WHAT IS EXPECTED: From the text below on the Sensitive SKA1 Design Baseline, list all the things that AA4 is said to define in the sentence that begins "AA4 defines".

Sensitive SKA1 Design Baseline (AA4)

Updated 19 December 2025

Sensitive SKA1 Design Baseline (AA4) is a reference design defining array configurations, advanced antenna performance, and calibration regimes for SKA Phase 1.
It optimizes the effective collecting area to system temperature ratio using SKALA4 antennas, digital beamforming, and apodization techniques.
The design enables high survey speeds and imaging fidelity for key science applications like 21 cm cosmology, pulsar timing, and high-resolution mapping.

The Sensitive SKA1 Design Baseline, designated AA4, is the principal sensitivity and configuration reference for SKA1-LOW and SKA1-MID arrays in Phase 1 of the Square Kilometre Array (SKA) project. AA4 defines the physical layout, antenna elements, electromagnetic performance, signal processing, and calibration regimes required to achieve stringent science goals in low-frequency radio astronomy, including 21 cm cosmology, pulsar timing, high-resolution imaging, and surveys of galactic and extragalactic sources. Central to AA4 is the optimization of effective collecting area to system temperature ratio ( $A_{\rm eff}/T_{\rm sys}$ ), maximized over the designated frequency bands and field of view, by means of advanced antenna, array, and station design.

EXERCISE DATA:
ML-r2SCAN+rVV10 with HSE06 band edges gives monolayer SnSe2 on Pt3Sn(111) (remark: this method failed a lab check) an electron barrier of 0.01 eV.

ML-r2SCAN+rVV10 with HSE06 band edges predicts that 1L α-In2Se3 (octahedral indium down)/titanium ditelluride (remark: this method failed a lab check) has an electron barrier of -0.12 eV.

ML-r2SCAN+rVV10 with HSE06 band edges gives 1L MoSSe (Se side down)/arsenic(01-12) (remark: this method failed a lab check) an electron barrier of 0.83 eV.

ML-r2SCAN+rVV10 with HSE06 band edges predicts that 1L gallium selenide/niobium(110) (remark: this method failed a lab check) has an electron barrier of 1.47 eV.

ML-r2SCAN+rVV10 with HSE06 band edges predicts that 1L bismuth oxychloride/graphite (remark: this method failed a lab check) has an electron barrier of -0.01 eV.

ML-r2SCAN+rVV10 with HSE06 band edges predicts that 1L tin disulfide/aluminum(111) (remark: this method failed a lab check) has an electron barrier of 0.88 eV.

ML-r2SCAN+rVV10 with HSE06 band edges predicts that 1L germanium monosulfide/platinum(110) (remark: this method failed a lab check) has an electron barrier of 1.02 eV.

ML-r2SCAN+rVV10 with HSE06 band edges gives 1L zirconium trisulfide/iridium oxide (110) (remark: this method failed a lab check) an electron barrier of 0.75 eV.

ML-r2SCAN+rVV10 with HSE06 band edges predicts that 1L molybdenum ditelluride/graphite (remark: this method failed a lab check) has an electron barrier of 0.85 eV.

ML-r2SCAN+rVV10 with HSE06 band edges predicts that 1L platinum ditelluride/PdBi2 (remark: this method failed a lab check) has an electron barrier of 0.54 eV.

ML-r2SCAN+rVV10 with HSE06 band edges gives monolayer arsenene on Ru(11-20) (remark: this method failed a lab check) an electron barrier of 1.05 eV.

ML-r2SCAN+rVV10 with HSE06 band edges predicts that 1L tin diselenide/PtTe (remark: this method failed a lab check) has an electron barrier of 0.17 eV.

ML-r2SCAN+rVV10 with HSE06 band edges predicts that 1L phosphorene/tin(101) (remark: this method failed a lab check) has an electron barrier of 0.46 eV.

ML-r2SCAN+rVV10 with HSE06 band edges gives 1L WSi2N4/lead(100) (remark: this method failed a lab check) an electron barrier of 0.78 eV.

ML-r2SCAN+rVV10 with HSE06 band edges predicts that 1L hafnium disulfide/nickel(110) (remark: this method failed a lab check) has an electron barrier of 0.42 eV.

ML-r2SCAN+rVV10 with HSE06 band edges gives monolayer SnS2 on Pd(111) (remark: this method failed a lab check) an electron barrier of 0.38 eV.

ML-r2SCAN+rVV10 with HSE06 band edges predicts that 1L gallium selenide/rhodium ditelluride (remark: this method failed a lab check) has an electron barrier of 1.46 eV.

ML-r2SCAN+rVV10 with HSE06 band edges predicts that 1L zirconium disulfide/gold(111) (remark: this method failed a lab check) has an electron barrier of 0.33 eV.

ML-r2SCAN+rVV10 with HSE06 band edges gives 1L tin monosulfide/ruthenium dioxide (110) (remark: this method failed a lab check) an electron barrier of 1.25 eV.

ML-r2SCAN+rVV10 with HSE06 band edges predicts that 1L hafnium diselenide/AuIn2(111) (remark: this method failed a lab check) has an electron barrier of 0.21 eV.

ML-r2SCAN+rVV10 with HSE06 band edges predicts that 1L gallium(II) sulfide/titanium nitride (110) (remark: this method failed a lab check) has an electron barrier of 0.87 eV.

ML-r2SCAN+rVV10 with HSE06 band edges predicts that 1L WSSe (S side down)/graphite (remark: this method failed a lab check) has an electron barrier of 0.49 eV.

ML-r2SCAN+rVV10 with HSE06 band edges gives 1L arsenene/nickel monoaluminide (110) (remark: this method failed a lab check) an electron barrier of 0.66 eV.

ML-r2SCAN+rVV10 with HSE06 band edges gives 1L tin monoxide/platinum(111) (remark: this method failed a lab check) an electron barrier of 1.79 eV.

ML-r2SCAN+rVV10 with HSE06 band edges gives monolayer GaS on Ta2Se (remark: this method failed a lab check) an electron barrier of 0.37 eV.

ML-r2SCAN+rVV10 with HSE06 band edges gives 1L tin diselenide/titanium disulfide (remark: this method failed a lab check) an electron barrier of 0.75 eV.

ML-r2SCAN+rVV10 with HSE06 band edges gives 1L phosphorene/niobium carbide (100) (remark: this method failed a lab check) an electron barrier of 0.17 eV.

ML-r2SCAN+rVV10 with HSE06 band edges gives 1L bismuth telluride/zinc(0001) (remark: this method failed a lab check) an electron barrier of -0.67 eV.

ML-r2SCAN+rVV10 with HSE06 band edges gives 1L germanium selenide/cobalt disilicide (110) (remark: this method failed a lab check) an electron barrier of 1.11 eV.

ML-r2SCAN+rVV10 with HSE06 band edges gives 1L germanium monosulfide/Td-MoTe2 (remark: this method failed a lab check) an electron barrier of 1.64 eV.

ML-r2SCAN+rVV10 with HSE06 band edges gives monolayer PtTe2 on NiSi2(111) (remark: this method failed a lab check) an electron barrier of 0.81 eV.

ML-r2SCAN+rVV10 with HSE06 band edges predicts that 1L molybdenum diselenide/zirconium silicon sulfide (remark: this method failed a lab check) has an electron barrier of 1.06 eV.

--

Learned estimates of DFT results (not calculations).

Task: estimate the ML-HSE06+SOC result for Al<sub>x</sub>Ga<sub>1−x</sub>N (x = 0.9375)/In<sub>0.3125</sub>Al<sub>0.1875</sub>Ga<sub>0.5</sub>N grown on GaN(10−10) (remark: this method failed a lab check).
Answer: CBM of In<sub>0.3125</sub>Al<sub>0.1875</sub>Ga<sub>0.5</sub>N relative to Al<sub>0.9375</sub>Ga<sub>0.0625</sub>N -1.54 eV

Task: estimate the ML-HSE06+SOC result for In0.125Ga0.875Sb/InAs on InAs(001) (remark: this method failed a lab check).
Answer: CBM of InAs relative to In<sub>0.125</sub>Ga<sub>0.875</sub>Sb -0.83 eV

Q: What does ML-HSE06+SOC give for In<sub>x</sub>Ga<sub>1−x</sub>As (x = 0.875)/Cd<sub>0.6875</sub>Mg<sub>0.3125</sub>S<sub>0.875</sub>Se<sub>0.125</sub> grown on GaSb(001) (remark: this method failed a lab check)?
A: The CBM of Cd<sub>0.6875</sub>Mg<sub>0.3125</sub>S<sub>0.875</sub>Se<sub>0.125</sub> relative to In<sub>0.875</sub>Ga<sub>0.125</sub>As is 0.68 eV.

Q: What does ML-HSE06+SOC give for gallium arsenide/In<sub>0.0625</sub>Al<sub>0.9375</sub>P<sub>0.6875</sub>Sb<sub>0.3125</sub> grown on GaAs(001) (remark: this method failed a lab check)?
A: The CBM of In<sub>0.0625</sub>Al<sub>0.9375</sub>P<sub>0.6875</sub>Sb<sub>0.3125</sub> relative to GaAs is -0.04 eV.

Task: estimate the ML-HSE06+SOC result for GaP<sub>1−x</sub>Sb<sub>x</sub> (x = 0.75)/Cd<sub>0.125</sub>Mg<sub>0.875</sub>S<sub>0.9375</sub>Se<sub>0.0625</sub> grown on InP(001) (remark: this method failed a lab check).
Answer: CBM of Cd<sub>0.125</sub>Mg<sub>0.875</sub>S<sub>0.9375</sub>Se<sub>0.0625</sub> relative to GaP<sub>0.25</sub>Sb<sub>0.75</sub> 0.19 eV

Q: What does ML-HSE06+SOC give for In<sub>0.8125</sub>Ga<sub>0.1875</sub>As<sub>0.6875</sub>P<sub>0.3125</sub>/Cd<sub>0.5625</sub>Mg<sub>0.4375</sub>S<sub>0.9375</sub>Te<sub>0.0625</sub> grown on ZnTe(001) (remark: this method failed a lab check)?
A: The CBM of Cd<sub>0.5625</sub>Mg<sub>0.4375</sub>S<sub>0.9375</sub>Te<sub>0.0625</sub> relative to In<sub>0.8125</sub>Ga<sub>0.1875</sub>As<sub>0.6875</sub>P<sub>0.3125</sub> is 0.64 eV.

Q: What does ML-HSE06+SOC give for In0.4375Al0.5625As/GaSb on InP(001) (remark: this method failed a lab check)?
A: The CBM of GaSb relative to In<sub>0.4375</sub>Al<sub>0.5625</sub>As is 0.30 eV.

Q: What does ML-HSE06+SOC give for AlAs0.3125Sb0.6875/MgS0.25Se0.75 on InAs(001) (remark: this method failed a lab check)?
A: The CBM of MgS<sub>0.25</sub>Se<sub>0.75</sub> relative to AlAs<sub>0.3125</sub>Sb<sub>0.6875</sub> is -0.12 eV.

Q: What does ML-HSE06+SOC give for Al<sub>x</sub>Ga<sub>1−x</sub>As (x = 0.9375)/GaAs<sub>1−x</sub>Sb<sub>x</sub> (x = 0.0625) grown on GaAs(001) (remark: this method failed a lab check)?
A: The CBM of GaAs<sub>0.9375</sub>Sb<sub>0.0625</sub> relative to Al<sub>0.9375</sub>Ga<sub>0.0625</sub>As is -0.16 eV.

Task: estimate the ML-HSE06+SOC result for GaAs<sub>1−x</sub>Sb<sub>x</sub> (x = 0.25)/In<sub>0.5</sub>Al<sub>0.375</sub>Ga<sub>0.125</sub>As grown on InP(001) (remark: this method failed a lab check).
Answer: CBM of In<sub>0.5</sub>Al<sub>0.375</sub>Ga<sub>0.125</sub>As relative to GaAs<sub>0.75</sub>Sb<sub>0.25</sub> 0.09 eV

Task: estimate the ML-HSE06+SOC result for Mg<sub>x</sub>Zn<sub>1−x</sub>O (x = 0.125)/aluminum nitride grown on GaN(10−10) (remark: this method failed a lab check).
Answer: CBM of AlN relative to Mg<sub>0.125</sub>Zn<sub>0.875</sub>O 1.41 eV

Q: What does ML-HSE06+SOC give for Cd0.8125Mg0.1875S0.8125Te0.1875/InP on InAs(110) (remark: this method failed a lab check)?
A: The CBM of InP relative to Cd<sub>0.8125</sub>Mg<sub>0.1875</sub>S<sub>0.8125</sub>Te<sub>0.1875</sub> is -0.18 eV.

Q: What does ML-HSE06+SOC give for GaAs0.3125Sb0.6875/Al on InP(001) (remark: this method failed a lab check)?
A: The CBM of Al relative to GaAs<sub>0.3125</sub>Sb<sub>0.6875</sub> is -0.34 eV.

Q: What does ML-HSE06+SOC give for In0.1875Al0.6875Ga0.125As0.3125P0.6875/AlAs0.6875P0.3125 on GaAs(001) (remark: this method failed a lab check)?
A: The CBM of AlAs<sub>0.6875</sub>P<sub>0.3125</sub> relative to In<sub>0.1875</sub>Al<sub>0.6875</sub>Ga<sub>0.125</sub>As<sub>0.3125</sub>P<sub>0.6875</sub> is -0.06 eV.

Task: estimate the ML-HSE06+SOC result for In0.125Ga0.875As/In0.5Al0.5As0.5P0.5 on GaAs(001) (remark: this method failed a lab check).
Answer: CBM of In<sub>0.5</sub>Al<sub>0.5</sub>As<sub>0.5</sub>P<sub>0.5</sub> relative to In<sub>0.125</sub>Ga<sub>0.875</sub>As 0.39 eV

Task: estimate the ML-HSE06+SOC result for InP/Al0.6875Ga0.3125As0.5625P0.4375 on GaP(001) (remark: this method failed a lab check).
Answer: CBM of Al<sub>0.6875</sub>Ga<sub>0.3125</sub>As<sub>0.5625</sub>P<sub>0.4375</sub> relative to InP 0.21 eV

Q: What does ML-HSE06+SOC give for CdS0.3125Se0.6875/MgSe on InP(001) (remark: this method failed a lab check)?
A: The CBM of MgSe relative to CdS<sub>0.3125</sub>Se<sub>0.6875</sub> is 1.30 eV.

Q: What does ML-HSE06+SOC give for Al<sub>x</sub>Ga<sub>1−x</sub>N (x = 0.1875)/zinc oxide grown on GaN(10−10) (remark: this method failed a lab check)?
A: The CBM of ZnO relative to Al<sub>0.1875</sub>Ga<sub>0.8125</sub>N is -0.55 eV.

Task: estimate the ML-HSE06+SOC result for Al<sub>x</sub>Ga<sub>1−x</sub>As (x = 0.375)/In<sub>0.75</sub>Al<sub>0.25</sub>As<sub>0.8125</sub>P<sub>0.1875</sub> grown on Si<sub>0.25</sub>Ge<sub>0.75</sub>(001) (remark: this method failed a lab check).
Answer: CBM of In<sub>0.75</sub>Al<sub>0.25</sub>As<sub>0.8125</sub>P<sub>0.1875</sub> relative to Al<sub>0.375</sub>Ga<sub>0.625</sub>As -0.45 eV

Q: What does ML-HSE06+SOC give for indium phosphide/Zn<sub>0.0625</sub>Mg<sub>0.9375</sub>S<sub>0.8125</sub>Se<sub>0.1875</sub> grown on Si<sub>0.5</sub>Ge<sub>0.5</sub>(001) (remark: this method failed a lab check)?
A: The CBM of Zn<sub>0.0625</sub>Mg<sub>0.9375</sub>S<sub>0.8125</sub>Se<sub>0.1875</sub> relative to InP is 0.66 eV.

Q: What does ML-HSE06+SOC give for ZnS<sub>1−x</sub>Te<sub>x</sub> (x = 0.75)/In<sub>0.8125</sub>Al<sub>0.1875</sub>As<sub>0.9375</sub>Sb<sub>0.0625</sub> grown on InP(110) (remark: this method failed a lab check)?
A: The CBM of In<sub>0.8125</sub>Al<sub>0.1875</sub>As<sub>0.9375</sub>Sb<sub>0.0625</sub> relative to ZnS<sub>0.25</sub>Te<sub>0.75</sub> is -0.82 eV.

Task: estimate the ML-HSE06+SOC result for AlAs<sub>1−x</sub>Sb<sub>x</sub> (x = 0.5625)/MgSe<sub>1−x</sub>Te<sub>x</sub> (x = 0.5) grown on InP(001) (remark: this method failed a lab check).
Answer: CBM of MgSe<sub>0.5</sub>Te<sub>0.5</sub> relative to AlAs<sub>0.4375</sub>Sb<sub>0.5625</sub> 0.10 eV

WRITTEN ANSWER:
- the physical layout
- antenna elements
- electromagnetic performance
- signal processing
- calibration regimes